It's by award winning author and activist Rebecca Solnit, and it's extremely relevant as words like "unity" and "bipartisan" and "nice" "alienating" and have been thrown around by candidates and supporters in the Dem's nomination race. TL;DR: Utah Democrats have been talking only to moderate Republicans and the (imagined?) gettable unaffiliated for so long, they've forgotten what Utah Democrats even are.
So, in defense of, and on rediscovering the importance of "speaking to the choir," Solnit:
One of the most excruciating rites of recent presidential elections was the debates in which “undecided” or swing voters were brought in to ask questions of the candidates. The premise behind the spectacle is that candidates win by competing for those not sure of whether they are for or against civil rights, tax cuts for the rich, and so on. Yet much evidence suggests that political organizations benefit most from motivating those who already agree with them, and that the Democrats in particular find the most success by pursuing people who don’t know whether they’ll vote, rather than how they’ll vote. This means reaching constituents who, historically, have been less likely to go to the polling booth: the poor, the young, the non-white. Republicans know this, which is why they’ve worked hard to perfect voter suppression tactics that target those populations.

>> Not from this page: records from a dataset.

Simulation summary

crystal; symmetry; method; result; expt.
RhY2GeH3; Amm2; r2SCAN; "density 6.21 g/cm³; energy above competing phases 139 meV/atom; cohesive energy 4.23 eV/atom; states at Fermi level 0.40 per eV per atom"; -
thallium indium disulfide; R-3m; r2SCAN; "density 6.56 g/cm³; energy above competing phases -19 meV/atom; cohesive energy 3.29 eV/atom"; -
LaBrCl2; P2_1/m; r²SCAN+rVV10; "density 4.35 g/cm³; energy above competing phases -2 meV/atom; cohesive energy 4.77 eV/atom"; -
cesium mercury oxide Cs2HgO2; I4/mmm; r2SCAN; "density 5.82 g/cm³; energy above competing phases -241 meV/atom; cohesive energy 2.65 eV/atom"; -
SnBa6N2Te; P-6m2; r²SCAN+rVV10; "density 5.52 g/cm³; energy above competing phases -44 meV/atom; cohesive energy 3.97 eV/atom"; -
strontium platinum arsenide SrPt2As2; I4/mmm; r²SCAN+rVV10; "density 10.30 g/cm³; cohesive energy 4.80 eV/atom; states at Fermi level 0.381 per eV per atom"; -
Li2Mg3Si2; R3m; r2SCAN; "density 1.86 g/cm³; energy above competing phases 6 meV/atom; cohesive energy 2.75 eV/atom"; -
YbMg2 intermetallic; Fd-3m; r2SCAN; "density 4.58 g/cm³; energy above competing phases -45 meV/atom; cohesive energy 1.94 eV/atom; states at Fermi level 0.92 per eV per atom"; -
cubic sodium tantalum oxide; -; r2SCAN; "density 6.82 g/cm³; energy above competing phases 24 meV/atom; cohesive energy 6.39 eV/atom"; NaTaO3 (Pnma): density 7.127 g/cm³ (single crystal)
lithium lanthanum antimonide LiLaSb2; P4/nmm; r²SCAN+rVV10; "density 6.10 g/cm³; cohesive energy 3.92 eV/atom; states at Fermi level 0.201 per eV per atom"; -
Pt4Be3 intermetallic; Im-3m; r2SCAN; "density 15.55 g/cm³; energy above competing phases 40 meV/atom; cohesive energy 5.56 eV/atom; states at Fermi level 0.26 per eV per atom"; -
calcium protactinium phosphide CaPaP2; I4_1/amd; r2SCAN; "density 5.91 g/cm³; cohesive energy 5.24 eV/atom; states at Fermi level 0.587 per eV per atom"; -
titanium tantalum hydride TiTaH3; P4/nmm; r2SCAN; "density 9.16 g/cm³; energy above competing phases 11 meV/atom; cohesive energy 4.33 eV/atom; states at Fermi level 0.20 per eV per atom"; -
palladium telluride Pd3Te2; R32; r²SCAN+rVV10; "density 9.02 g/cm³; energy above competing phases -54 meV/atom; cohesive energy 4.06 eV/atom; states at Fermi level 0.33 per eV per atom"; Pd3Te2 (Rh3Te2 type, Cmcm): density 9.87 g/cm³ (X-ray density, X-ray diffraction)
NbI2Cl3; P21; r²SCAN+rVV10; "density 3.65 g/cm³; energy above competing phases 57 meV/atom; cohesive energy 3.37 eV/atom"; -
Sr2Cu2Ga intermetallic; Immm; r2SCAN; "density 5.11 g/cm³; energy above competing phases 44 meV/atom; cohesive energy 3.04 eV/atom; states at Fermi level 0.57 per eV per atom"; -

DFT results

Within HSE06+BSE, Cs2PbF6 [P-3m1] is found to have an electron–hole binding energy of the lowest direct excitonic state of 2.946 eV, an energy of the first bright exciton of 3.562 eV and a refractive index at 589 nm including excitonic effects of 1.627.
Within GGA-PBEsol, HfTiSn2 [P4/mmm] is found to have a bulk resistivity × MFP, c direction of 15.66 10⁻¹⁶ Ω m².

DFT results

r²SCAN gives LuBi3O6 in R-3 a magnetic moment of 0.00 μB/atom. r²SCAN predicts that Nb2Ti2BaO6 in P4/mmm has a magnetic moment of 0.00 μB/atom. r²SCAN predicts that Al4GaFe7 in P-3m1 has a magnetic moment of 1.39 μB/atom. r²SCAN gives SrInGe in P4/nmm a magnetic moment of 0.00 μB/atom. r2SCAN+rVV10 gives Cd2GeSiAs4 in I-4 a magnetic moment of 0.00 μB/atom. r²SCAN predicts that ordered ScTe0.5S0.5 in R3m has a magnetic moment of 0.00 μB/atom. r²SCAN gives FeN in F-43m a magnetic moment of 0.00 μB/atom. r²SCAN predicts that Cr2Y2C3 in C2/m has a magnetic moment of 0.00 μB/atom. r²SCAN gives FeSi-type TcSi a magnetic moment of 0.00 μB/atom. r²SCAN predicts that Sn2Ba3O7 in I4/mmm has a magnetic moment of 0.00 μB/atom. r²SCAN predicts that ordered YTe0.25Se0.75 in P63/mmc has a magnetic moment of 0.00 μB/atom. r²SCAN gives Al5Cu2Dy in Immm (remark: 4f moments left out) a magnetic moment of 0.00 μB/atom. r²SCAN gives weberite-type TaY3O7 in C2221 a magnetic moment of 0.00 μB/atom. r²SCAN gives Sc6SiSe5 in C2/m a magnetic moment of 0.00 μB/atom. r²SCAN gives CrB-type ScSi in Cmcm a magnetic moment of 0.00 μB/atom. r²SCAN predicts that A15 Mo3Al in Pm-3n has a magnetic moment of 0.00 μB/atom.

Centrist Democrats (not to be confused with moderates or idependents) nationally demand wooing Republicans. It's coded into their dogma and ideology. Because most Centrist Democrats are actually just very moderate Republicans. But in Utah, Democrats have had to embrace a similar tact, necessarily, in many parts of the state, where only moderate Dems might win. A reality that has become so ingrained in, it's completely erased, outside of yearly conventions and fundraisers, any broad public narrative about what it means to be a Utah Democrat.
The UT1 race presents an opportunity for Utah Democrats to rediscover an identity not defined only by what the party, paid consultants, and reactionary donors think moderate Republicans or unaffiliated voters want to hear. It's been encouraging to see party chair Brian King appear to understand this more than predecessors. But UT1 is an unexpected, and urgent opportunity.
I urge Democratic candidates and voters and party leaders to read Solnit's full essay (and, unrelated, find time for her books A Paradise Built in Hell and Men Explain Things to Me), then not be afraid to have public conversations about who they are, in this nomination race and beyond. Because a few things are are always going to be true, either way:
Politics, especially campaign politics, is narrative, story telling. There is no such thing as identity free politics. Centrism is boring. And the number of unaffiliated Utah voters who've been inspired to vote for a Democrat over a Republican because that Democrat sounded like a bored moderate Republican wouldn't fill a UTA bus. All voters need to be inspired to show up, and all voters will be, eventually. In all political environments, parties and candidates are either selling a narrative or responding to one.
Preach to the choir for a while. Explore your identity and figure out what your story is. We all know what it has been, and that hasn't been working.